From Vlasov-Poisson and Vlasov-Poisson-Fokker-Planck Systems to Incompressible Euler Equations: the case with finite charge

TL;DR

This paper investigates the transition from Vlasov-Poisson systems to incompressible Euler and Lake equations under strong electric fields with finite charge, including dissipative effects and non-homogeneous densities.

Contribution

It introduces a novel analysis of finite charge confinement leading to bounded domain Euler and Lake equations, extending previous asymptotic regimes to more complex scenarios.

Findings

Derived limiting equations in bounded domains with finite charge

Extended analysis to non-homogeneous densities and Lake equations

Incorporated dissipative effects from Vlasov-Poisson-Fokker-Planck system

Abstract

We study the asymptotic regime of strong electric fields that leads from the Vlasov-Poisson system to the Incompressible Euler equations.

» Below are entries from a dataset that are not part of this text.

DFT results

Task: estimate the r2SCAN-D4/SMD//B3LYP-D4 result for Si-O bond breaking by OH⁻(aq) in SiO₂ modeled as a Si(OH)₂F-OSiH₃ cluster (1 further explicit water, etchant at 1 mol/L, associative path) (remark: this method missed its lab check; the change with temperature is unreliable; with so few waters the separated reactants lie too high, so the etchant seems too reactive).
Answer: log10 of the Eyring rate per bond in s⁻¹ (80 °C, 1 mol/L of etchant) 5.6

Task: estimate the transition-state theory on r2SCAN+rVV10 result for the reaction Si-O + H2O → Si-OH + H-O of one molecule with one Si-O bond in glassy HfSiO₄ (at one 1.59 Å bond picked for a low transition state, with the attacked Si bonded to 4 O, and the leaving O to 1 Si and 1 Hf at an angle of 117° to the bond) (remark: not checked against measurements; a learned potential made the glass; other bonds change too; includes the molecule's move from another atom, where it may react more easily; the attacked bond doesn't fully break; no tunnelling or back reaction).
Answer: log10 of the prefactor in s⁻¹ (including the zero-point term, 25 °C) 13.0, log10 of the prefactor in s⁻¹ (including the zero-point term, 400 °C) 12.9 and log10 of the prefactor in s⁻¹ (including the zero-point term, 900 °C) 13.0

Task: estimate the B2GP-PLYP-D3(BJ)//ωB97X-D3(BJ) result for gaseous TiCpBr2⁻ (triplet, anion of: dibromo(cyclopentadienyl)titanium) (remark: the singlet is spin-contaminated, so the true gap is probably about twice this).
Answer: electronic energy of the singlet relative to the triplet 0.32 eV

Q: What does DFT-HSE06 give for nitrogen vacancy near the Si₃N₄/Si(001) interface (1.6 Å into the amorphous Si3N4 from interface 2, at a site bonded to 3 Si) (remark: one site in one model; this method missed its lab check)?
A: The effective correlation energy U (charge 0) is -0.28 eV.

Q: What does LAK with a full core hole on r2SCAN geometries give for an O atom (neighbours Ga at 1.83 Å (which has 4 O), In at 2.11 Å (6 O), In at 2.18 Å (5 O)) in amorphous InGaZnO4 (defect-free, quenched sample 8, 1 eV broadening, energy scale calibrated to ZnO's measured peak) (remark: such values missed their lab check; a learned potential made the glass)?
A: The onset of the O K-edge absorption (where the cross-section reaches 0.25 Mb) is 531.55 eV, the centroid of the O K-edge absorption (over 528 to 548 eV) is 538.51 eV, the peak energy of the O K-edge absorption (1st of 2 peaks) is 533.0 eV and the peak energy of the O K-edge absorption (2nd of 2 peaks) is 537.3 eV.

Q: What does r2SCAN-D4//ωB97X-D3(BJ) give for the gas-phase dissociative electron attachment e⁻ + SnEtCl2 → SnEtCl + Cl⁻ (remark: not checked against measurements)?
A: The thermochemical threshold energy at 0 K is -0.73 eV.

Q: What does HSE06-D3(BJ)//r2SCAN+rVV10 give for the reaction Y* + SiF4(g) → [1 Si in Y's place, with 1 F adsorbed]* + YF3(g) at a top Y atom (originally bonded to 5 O) on clean bixbyite Y₂O₃(111) (1.94 nm² cell) (remark: not checked against measurements)?
A: The reaction energy of the conversion is 0.61 eV.

Q: What does PBEsol on r2SCAN geometries give for an extra Rh atom in amorphous W64B20N16 (relaxed from the largest voids, mean over sites) (remark: not checked against measurements; a learned potential made the glass)?
A: The solution energy (against bulk Rh) is 0.10 eV.

Task: estimate the a collision-limit estimate on ωB97M(2)//PBE0-D3(BJ) result for the gas-phase reaction LuH3 → LuH2 + H (remark: not checked against measurements).
Answer: log10 of an upper bound on the high-pressure rate constant in s⁻¹ (200 °C) -16.2, log10 of an upper bound on the high-pressure rate constant in s⁻¹ (300 °C) -10.6 and log10 of an upper bound on the high-pressure rate constant in s⁻¹ (400 °C) -6.6

Q: What does DFT-HSE06 give for P21/c ZrO₂ co-doped with 12.5% Y and 6.25% Ge on the cation sublattice, charge-compensated by vacancies on 3.12% of O sites (stress-free, one quasi-random Zr26Y4Ge2O62 cell)?
A: The mean static permittivity (at fixed strain) is 18.6, the lowest principal static permittivity (at fixed strain) is 16.4, the middle principal static permittivity (at fixed strain) is 19.1 and the highest principal static permittivity (at fixed strain) is 20.5.

Task: estimate the ωB97M-V//r2SCAN+rVV10 result for the ligand transfer F* + NbCl5 → Cl* + NbFCl4, which hands Cl to a top Si atom (originally bonded to 3 O and 1 F) on α-cristobalite SiO₂(101) with an F coverage of 4.9 nm⁻² (1.63 nm² cell) (remark: not checked against measurements).
Answer: adsorption energy before reaction (negative if bound) -0.50 eV, reaction energy (from the separated reactants to the separated products) 0.22 eV, reaction energy (from the separated reactants to the adsorbed products, before desorption) -0.24 eV and desorption energy of the gaseous product 0.46 eV

Q: What does HSE06-D3(BJ)//r2SCAN+rVV10 give for the reaction O-H* + MoCp2H2 → O-MoH(C5H5)2* + H2 (MoCp2H2 = bis(cyclopentadienyl)dihydridomolybdenum) on hydroxylated monoclinic ZrO₂ (-111) surface with a bridging OH density of 4.5 nm⁻² (1.33 nm² cell) (remark: r2SCAN+rVV10 missed its lab check on barriers)?
A: The transition-state energy (relative to the separated reactants) is 0.89 eV.

Q: What does rev-vdW-DF2 give for Al(Me-amd)(CH3)2 adsorbed on Co(0001) (Me-amd: N,N'-dimethylacetamidinate) (remark: this method missed its lab check)?
A: The adsorption energy (negative if bound) is -1.66 eV and the formation energy (against Al(s), CH4(g), NH3(g) and H2(g)) is 2.93 eV.

Q: What does HSE06 on r2SCAN geometries give for a Ga atom (bonded to 4 O; 3.96 Å from the defect) at an O vacancy holding one H (charge +1; as H on metal; the missing O was bonded to 1 In, 1 Ga and 1 Zn; nearest metals Zn at 1.8 Å, In at 2.2 Å, Ga at 2.7 Å, Zn at 3.3 Å and Zn at 3.7 Å) in amorphous InGaZnO_x (In/Ga/Zn molar ratio 1/3/2) (remark: such values missed their lab check; a learned potential made the glass)?
A: The quadrupole coupling C_Q of ⁷¹Ga is -22.8 MHz.

Q: What does r2SCAN+rVV10//rev-vdW-DF2 give for the reaction of adsorbed BH₃ with adsorbed Cl to give adsorbed BH₂ and adsorbed HCl on Rh(111) pre-covered with 6.0 Cl atoms per nm² (1.01 nm² cell) (remark: the same calculation in rev-vdW-DF2 missed its lab check on clean surfaces' barriers; the barrier may be too high, as the path starts above the reactants' lowest state; the layer rearranges into a higher form than its reference, and a lower one may exist; only an estimate, as no saddle converged; the slab's lower magnetic state isn't used; the clean surface's value is doubtful)?
A: The energy of the transition state less that on the clean surface, both relative to the gas is 0.90 eV.

Task: estimate the r2SCAN-D4//ωB97X-D3(BJ) result for the gas-phase dissociative electron attachment e⁻ + AsCl2(NHtBu) → AsCl2 + NHtBu⁻ (remark: not checked against measurements).
Answer: thermochemical threshold energy at 0 K 1.98 eV

Task: estimate the HSE06 on r2SCAN+rVV10 geometries result for polar orthorhombic (Pca21) ZrO2 with Mg on 6.25% of the cation sites and compensating vacancies on 3.12% of the O sites (stress-free, one quasi-random Zr30Mg2O62 cell, lowest unconstrained path found for polarization reversal in 32 formula units) (remark: not checked against measurements).
Answer: switching barrier 11.0 meV per formula unit

Task: estimate the LAK on r2SCAN geometries result for an O atom (bonded to 1 In and 2 Ga; 3.23 Å from the defect) at an O vacancy holding one H (charge -1; as H on metal; the missing O was bonded to 1 In and 2 Ga; nearest metals Ga at 1.9 Å, In at 2.0 Å, Ga at 2.4 Å, Ga at 3.4 Å and Ga at 3.6 Å) in amorphous indium-gallium oxide (1:5 In:Ga) (remark: such values missed their lab check; a learned potential made the glass; metals trap two of the electrons, and in HSE06 such forms are almost never as stable as charge +1).
Answer: quadrupole coupling C_Q of ¹⁷O 4.39 MHz

Q: What does DLPNO-CCSD(T)/CBS//B3LYP-D4 plus ωB97M-V/SMD solvation give for Si-Ge bond breaking by HF₂⁻(aq) in SiGe modeled as a SiH₃-GeH₃ cluster (3 further explicit waters, etchant at 1 mol/L, associative path) (remark: this method missed its lab check)?
A: The Gibbs energy of the reactant complex relative to the separated reactants (25 °C) is 31.1 kJ/mol, the Gibbs energy of the first transition state relative to the separated reactants (Si-F forms, 25 °C) is 63.4 kJ/mol, the Gibbs energy of the first intermediate relative to the separated reactants (adduct, 25 °C) is 55.2 kJ/mol, the Gibbs energy of the second intermediate relative to the separated reactants (with the bond broken and a new group on the center, 25 °C) is 69.4 kJ/mol, the Gibbs energy of the third transition state relative to the separated reactants (2 H transfers, 25 °C) is 86.4 kJ/mol and the Gibbs energy of the product complex relative to the separated reactants (25 °C) is -58.6 kJ/mol.

Task: estimate the DFT-r2SCAN result for slip by 1/2[1-10] on (111) in ZnTe (space group F-43m) (in the shuffle set).
Answer: slip vector length 4.324 Å

Task: estimate the r2SCAN+rVV10 result for an inhibitor layer of aniline (bound by aniline → C6H6N* + H*, opening a bond of the surface) on Si(100)-(2×1) with H-Si-Si-H surface dimers (one H per dimer atom) (1.18 nm² cell) (remark: this method missed its lab check on layers' densities and losses; this layer may not form).
Answer: reaction energy per added molecule (from 0 to 0.8 per nm²) -0.59 eV, reaction energy per added molecule (from 0.8 to 1.7 per nm²) -0.95 eV, reaction energy per added molecule (from 1.7 to 2.5 per nm²) -0.40 eV and reaction energy per added molecule (from 2.5 to 3.4 per nm²) -0.51 eV

Task: estimate the PBEsol on r2SCAN geometries result for slip by [001] on (010) in TiO₂ (titanium(IV) oxide) (space group #136) (between atomic planes 0.90 Å apart) (remark: not checked against measurements; the crystal is soft or unstable, so it depends on the cell's height).
Answer: unstable stacking fault energy (also relaxed sideways) 1434 mJ/m²

Q: What does DFT-HSE06 give for a defect pair of substitutional C on the O site and a H interstitial defect in corundum (aluminum(III) oxide) (charge 0, spin 1/2, about C1 symmetry, nucleus: O with 4 Al at 1.86 to 1.99 Å, 2.81 Å from the atom with the most spin)?
A: The principal ¹⁷O hyperfine value (smallest in size) is -10.8 MHz, the principal ¹⁷O hyperfine value (middle in size) is -10.9 MHz, the principal ¹⁷O hyperfine value (largest in size) is -27.9 MHz and the core-polarization part of the isotropic ¹⁷O hyperfine coupling is 4.31 MHz.

Q: What does DD-r2SCAN give for a C interstitial defect in Ge (germanium) (net spin 1 μB at charge +1 and 0 μB at charge 0) (remark: the spin is unsure)?
A: The mass-weighted displacement ΔQ between the charge states (+1/0) is 2.38 amu^½ Å and the largest displacement of an atom between the charge states (+1/0) is 0.37 Å.

Q: What does DFT-r2SCAN give for a Hf atom (bonded to 6 O at 2.01 to 2.30 Å; 3.1 Å into the monoclinic HfO2(001) from the electrode's outer plane) in a stack of TaN–monoclinic HfO₂–TaN junction with all three layers (001)-oriented (remark: one small model of the interface; the stack has a lower, rebuilt form)?
A: The Bader charge of Hf (ground state) is 2.65 e and the gain of electrons on the atom with a core hole (in the bands within about 1 eV of the Fermi level) is 0.73.

Q: What does HSE06-D3(BJ)//r2SCAN+rVV10 give for the reaction Si-H* + aniline → Si-NHPh* + H2 on 4H-SiC(0001), with one H on each top Si atom (0.98 nm² cell) (remark: r2SCAN+rVV10 missed its lab check on barriers; on the hexagonally stacked one of this polytype's two terraces)?
A: The activation barrier (from the adsorbed state) is 1.96 eV and the transition-state energy (relative to the separated reactants) is 1.38 eV.

Task: estimate the DFT-r2SCAN result for a Zn atom (bonded to 4 O; 3.35 Å from the defect) (the lower in coupling of 2 such) at an O vacancy holding one H (charge +1; as H on metal; the missing O was bonded to 4 Zn; nearest metals Zn at 1.7 Å, Zn at 2.0 Å, Zn at 2.4 Å, Zn at 2.6 Å and Zn at 3.4 Å) in amorphous In-Zn oxide (In:Zn = 1:3) (remark: such values missed their lab check; a learned potential made the glass; includes a lasting rearrangement of the glass).
Answer: quadrupole coupling C_Q of ⁶⁷Zn 12.2 MHz and field-gradient asymmetry η 0.44

Q: What does rev-vdW-DF2 give for Nb(N(CH₃)₂)5/NbSi₂(10-12) (Si-terminated) (remark: this method missed its lab check on binding energies)?
A: The harmonic free energy of adsorption at 10 Pa (200 °C) is 0.48 eV, the harmonic free energy of adsorption at 10 Pa (300 °C) is 0.77 eV and the harmonic free energy of adsorption at 10 Pa (400 °C) is 1.06 eV.

Q: What does DFT-r2SCAN give for Al (aluminium) (space group #225) (in compression along [100], other stresses relaxed)?
A: The transverse strain (perpendicular to the load and to [010], at 11.2% compressive strain) is 5.0 %, the transverse strain (perpendicular to the load and to [010], at 12% compressive strain) is 5.6 %, the transverse strain (perpendicular to the load and to [010], at 12.5% compressive strain) is 5.9 %, the transverse strain (perpendicular to the load and to [010], at 13% compressive strain) is 6.4 % and the transverse strain (perpendicular to the load and to [010], at 14% compressive strain) is 7.2 %.

Q: What does r2SCAN+rVV10 give for Zn substituting for Ga at the 180° domain wall on (10-10) in wurtzite GaN (the zigzag inversion boundary IDB*, charge -1, one defect per 99 Å² of wall, wall moving held flat) (remark: not checked against measurements; uncorrected for its images' field, which can attract the wall)?
A: The barrier for the wall to step through the defect (easier direction) is 3.404 eV, the barrier for the wall to step through the defect (harder direction) is 3.593 eV, the highest overall climb for the wall to pass the defect (easier direction) is 3.572 eV and the highest overall climb for the wall to pass the defect (harder direction) is 3.593 eV.

Task: estimate the DFT-PBEsol result for Re at the Σ5 (210)/[001] symmetric tilt GB in body-centred cubic Mo (one solute atom per 0.89 nm²) (remark: the same calculation in r2SCAN missed its lab check).
Answer: segregation energy from a substitutional site in bulk Mo (negative if bound) (most stable site) -0.30 eV

Task: estimate the RPBE ΔSCF on r2SCAN+rVV10 geometries result for a surface Ti atom (bonded to 2 H and 8 Si, and to C of the adsorbate; level with the adsorbate-free surface's top heavy atom) beside intact adsorbed Pt(MeCp)Me3 on bare (001) surface of C54-TiSi₂ (coverage 0.64 per nm²) (remark: its lab check passed, but had no case like this; the thin slab distorts; the surface is metastable, as it has a lower form; partly dissociated, with a bond stretched by over 18%; its calibration, in a metal, may not carry over; at best metastable, as a reacted form is lower).
Answer: core-level Ti 2p3/2 binding energy (from the Fermi level, calibrated to one measured line) 454.01 eV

We also deal with the Vlasov-Poisson-Fokker-Planck system which induces dissipative effects. The originality consists in considering a situation with a finite total charge confined by a strong external field. In turn, the limiting equation is set in a bounded domain, the shape of which is determined by the external confining potential. The analysis extends to the situation where the limiting density is non-homogeneous and where the Euler equation is replaced by the Lake Equation, also called Anelastic Equation.